DESCRIPTION OF THE TASK →
According to the forum post on the MatConvNet MNIST example, which network does the design appear to be a variation of?

[[ GIVEN TEXT, beginning ]]

1

I am trying to understand how the MNIST example in the Matconvnet is designed. It looks like they are using a LeNet variation, but since I did not use Matconvnet before, I am having difficulties how the connection between the last convolutional layer and first fully connected layer has been established:

net.layers = {} ;
net.layers{end+1} = struct('type', 'conv', ...
                       'weights', {{f*randn(5,5,1,20, 'single'), zeros(1, 20, 'single')}}, ...
                       'stride', 1, ...
                       'pad', 0) ;
net.layers{end+1} = struct('type', 'pool', ...
                       'method', 'max', ...
                       'pool', [2 2], ...
                       'stride', 2, ...
                       'pad', 0) ;
net.layers{end+1} = struct('type', 'conv', ...
                       'weights', {{f*randn(5,5,20,50, 'single'),zeros(1,50,'single')}}, ...
                       'stride', 1, ...
                       'pad', 0) ;
net.layers{end+1} = struct('type', 'pool', ...

[[ GIVEN TEXT, end ]]
[[ RECORDED INFORMATION, beginning ]]

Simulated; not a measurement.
{"formula": "Fe(BC4N4)2·2H2O", "space_group": "I-42d", "property": "electric field gradients and quadrupole couplings", "method": {"name": "r²SCAN+rVV10", "program": "dft", "known_error": "In our tests on 74 crystals, none a known magnet or with a U, 83 quadrupole couplings lay typically 10% from the measured ones, but small ones can be far off, and in four salts with nearly degenerate d orbitals Fe's Mössbauer splittings were mostly 1.6 to 3 times too large."}, "notes": ["The gradients are for atoms at rest. Vzz is the tensor's principal value of largest size. A coupling is the size of eQVzz/h, for the isotope's tabulated quadrupole moment Q (Stone, IAEA, INDC(NDS)-0833, 2021). A site's number counts its element's sites in the structure's order.", "The gradients are those of the magnetic state, whose order, uneven filling of the orbitals or slight distortion can give a site a gradient or an asymmetry that the structure's symmetry forbids. Where it makes a site's atoms differ, the largest is given. An NQR line leaves out the hyperfine field of that order, which would split it.", "Our tests had no ²H, and no ¹⁴N in a molecule. Where water or a CH₃, NH₃ or NH₄ group turns, a measured coupling is an average, and can be far smaller.", "The remaining notes are on the crystal's structure and ground state.", "Without a U, the gap in r²SCAN+rVV10 of a compound with moments on an open d shell can be several times too narrow.", "r²SCAN+rVV10 can choose the wrong magnetic order, or give one to a crystal that really has none."], "caution": "The crystal's structure or ground state is in some doubt; see the notes after the results.", "structure": {"cell": {"a": 12.153, "c": 9.114}, "sites": [["Fe", "4a", 0, 0, 0], ["B", "8d", 0.2874, 0.25, 0.125], ["C", "16e", 0.1395, 0.1971, 0.5], ["C", "16e", 0.158, 0.7088, 0.3098], ["O", "8c", 0, 0, 0.2244], ["N", "16e", 0.0895, 0.1557, 0.4081], ["N", "16e", 0.0954, 0.6451, 0.2679], ["H", "16e", 0.0317, 0.0575, 0.2872]], "relaxed_in": "r²SCAN+rVV10", "starting_structure": "a calculated one from the Open Quantum Materials Database"}, "values": {"sites": {"Fe": {"Vzz_1e21_V_per_m2": 15.5, "asymmetry": 0.0}, "B": {"Vzz_1e21_V_per_m2": 0.114, "asymmetry": 0.66, "Vzz_axis": "at 37° to its shortest bond (to C)", "isotope": "11B", "quadrupole_coupling_size_MHz": 0.112, "highest_NQR_line_MHz": 0.06}, "C1": {"Vzz_1e21_V_per_m2": -4.68, "asymmetry": 0.02}, "C2": {"Vzz_1e21_V_per_m2": -4.66, "asymmetry": 0.17}, "O": {"Vzz_1e21_V_per_m2": -13.7, "asymmetry": 0.6, "isotope": "17O", "quadrupole_coupling_size_MHz": 8.51, "highest_NQR_line_MHz": 2.4}, "N1": {"Vzz_1e21_V_per_m2": -8.31, "asymmetry": 0.03, "isotope": "14N", "quadrupole_coupling_size_MHz": 4.11, "highest_NQR_line_MHz": 3.11}, "N2": {"Vzz_1e21_V_per_m2": -7.06, "asymmetry": 0.02, "isotope": "14N", "quadrupole_coupling_size_MHz": 3.49, "highest_NQR_line_MHz": 2.63}, "H": {"Vzz_1e21_V_per_m2": 3.29, "asymmetry": 0.15, "isotope": "2H", "quadrupole_coupling_size_MHz": 0.227, "highest_NQR_line_MHz": 0.179}}}, "ground_state": {"method": "r²SCAN+rVV10", "program": "dft", "energy_above_hull_meV_per_atom": 470, "magnetic_order": "ferromagnetic", "kind_of_order_is_decided_in_this_method": false}, "notes_on_the_results": {"notes": ["By Löwdin's projections, B's p orbital along the axis of Vzz holds 0.79 electrons, and the two across it 0.81 each on average. These counts move charge from anions to cations, so they compare only between sites with like neighbours, and to about 0.03 electron. In our tests an imbalance of under 0.2 electron followed the gradient poorly.", "The remaining notes are on the crystal's structure and ground state.", "The magnetic order is undecided, since the lowest states are too close to rank with confidence."]}, "run_times": {"this_property": ["r²SCAN+rVV10 single point with electric field gradients (50 atoms, 4×4×4 k-mesh, spin-polarised): 79 s on 16 vCPUs (AMD EPYC).", "r²SCAN+rVV10 single point (50 atoms, 4×4×4 k-mesh, spin-polarised): 76 s on 16 vCPUs (AMD EPYC).", "Together these used 41 vCPU-minutes."]}}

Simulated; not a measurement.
{"formula": "Gd4Cr4O11", "space_group": "P1", "property": "refractive index and optical absorption", "method": {"name": "r²SCAN+U by independent particles, moved to HSE06's gap, without excitons, local fields, phonons or spin–orbit coupling", "program": "dft", "known_error": "We have no test on magnets, and in our tests on 54 other crystals with direct gaps over 1.2 eV, it missed the refractive index measured below the gap by 3% on average."}, "notes": ["In a magnet one shift for all transitions is crude, and those within an ion's own shell, which colour many such crystals, are missing. r²SCAN+U misplaces the f levels of Gd, so the transitions from or to them are unreliable.", "The onsets share the error of HSE06's gap. In our tests on 44 magnetic insulators of 3d metals, HSE06 missed the measured gap, mostly an edge of absorption, by 0.7 eV on average, and was usually too wide.", "Coordinates of k are in the reciprocal axes of the conventional cell.", "The remaining notes are on the crystal's structure and ground state.", "In our tests on oxides, the gap in r²SCAN with a U missed measured ones by 0.5 eV on average, and was about as often too wide as too narrow.", "r²SCAN+U can choose the wrong magnetic order, or give one to a crystal that really has none."], "caution": "The crystal's structure or ground state is in some doubt; see the notes after the results.", "values": {"refractive_index_at_long_wavelengths": 2.32, "electronic_permittivity": 5.4, "refractive_index_at_589_nm": 2.49, "refractive_index_at_589_nm_by_polarisation": {"at 3° from c": 2.34, "at 43° from a": 2.37, "at 44° from b": 2.74}, "birefringence_at_long_wavelengths": 0.2, "birefringence_at_589_nm": 0.407, "abbe_number": null, "onset_of_direct_absorption_at_1_per_μm_eV": 2.63, "onset_above_band_gap_eV": 0.02, "onset_of_direct_absorption_at_10_per_μm_eV": 2.75, "direct_absorption_at_589_nm_per_μm": 0, "efficiency_of_an_ideal_solar_cell_0.5_μm_thick_by_direct_absorption_percent": 10.0}, "structure": {"cell": {"a": 5.304, "b": 5.546, "c": 7.609, "alpha": 89.89, "beta": 89.63, "gamma": 89.57}, "sites": [["Gd", "1a", 0, 0, 0], ["Gd", "1a", 0.0212, 0.1186, 0.5011], ["Gd", "1a", 0.5069, 0.6345, 0.5122], ["Gd", "1a", 0.5417, 0.5072, 0.0141], ["Cr", "1a", 0.0236, 0.5581, 0.7557], ["Cr", "1a", 0.0242, 0.5639, 0.2576], ["Cr", "1a", 0.5076, 0.0721, 0.7572], ["Cr", "1a", 0.5159, 0.068, 0.2565], ["O", "1a", 0.1217, 0.5919, 0.0066], ["O", "1a", 0.2106, 0.8649, 0.705], ["O", "1a", 0.2208, 0.8603, 0.3077], ["O", "1a", 0.3229, 0.3645, 0.3167], ["O", "1a", 0.4148, 0.1027, 0.0085], ["O", "1a", 0.6063, 0.0389, 0.506], ["O", "1a", 0.7048, 0.7567, 0.8067], ["O", "1a", 0.7207, 0.7693, 0.2104], ["O", "1a", 0.8166, 0.2654, 0.8037], ["O", "1a", 0.8239, 0.2651, 0.2067], ["O", "1a", 0.9254, 0.5314, 0.5064]], "relaxed_in": "r²SCAN+U (U = 1 eV on Cr)", "starting_structure": "a calculated one from the Open Quantum Materials Database"}, "ground_state": {"method": "r²SCAN+U", "program": "dft", "energy_above_hull_meV_per_atom": 81, "magnetic_order": "ferrimagnetic"}, "notes_on_the_results": {"notes": ["Every transition is moved up by 0.70 eV, which makes the least direct gap 2.63 eV, as in HSE06. That is also its band gap, to within 0.02 eV.", "The transition across r²SCAN+U's least direct gap, at the zone-boundary point k = (0, 0.5, 0), is allowed: its Kane energy 2|p|²/m is 1.01 eV, as a mean over polarisations.", "Some polarisation reaches 1 per μm at 2.63 eV, and at 2.98 eV all of them do, a spread of 0.35 eV. The first polarisation lies at 42° from b and the last at 41° from c, 86° apart.", "Up to 10 eV, the mean ε₂, smoothed by 0.1 eV, has peaks of 3.3 at 2.9 eV, 2.0 at 4.5 eV and 6.1 at 8.5 eV.", "The mean index rises by 0.2829 from 656 to 486 nm, for an Abbe number of 5.3, which doesn't count, since the crystal absorbs at or near those wavelengths.", "Sunlight (AM1.5G) offers 4.9 mA/cm² above the band gap of 2.61 eV, of which a film 500 nm thick on a mirror, with no reflection at its front, absorbs 4.7. With only the radiative loss of a perfect absorber with that gap, a film's efficiency would be 10.0%.", "The remaining notes are on the crystal's structure and ground state.", "The lowest calculated mixture of competing phases rests on the fitted energy of Cr, with which that metal's compounds are usually off by 0.1 eV for each of its atoms, and seldom by over 0.3. Alloys and other metal-rich compounds of Cr are left out in r²SCAN+U, and one of them might lower the mixture.", "Its opposed Gd and Cr moments are equal, as in an antiferromagnet, and it counts as ferrimagnetic only because no symmetry relates their sites."]}, "run_times": {"this_property": ["HSE06 single point with band energies (19 atoms, 32 k-points, bands at 4 k-points, spin-polarised): 96 s on 16 vCPUs (Intel Xeon 6975P-C).", "r²SCAN+U single point with independent-particle optics (19 atoms, 196 k-points, 217 bands, k·p interpolation between the k-points, spin-polarised): 5.0 min on 16 vCPUs (Intel Xeon).", "r²SCAN+U single point with independent-particle optics (19 atoms, 196 k-points, 1 k-point for the optics, 95 empty bands, spin-polarised): 6.3 min on 16 vCPUs (Intel Xeon).", "Together these used 3.4 vCPU-hours."]}}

[[ RECORDED INFORMATION, end ]]

ANSWER FOR THE TASK →
LeNet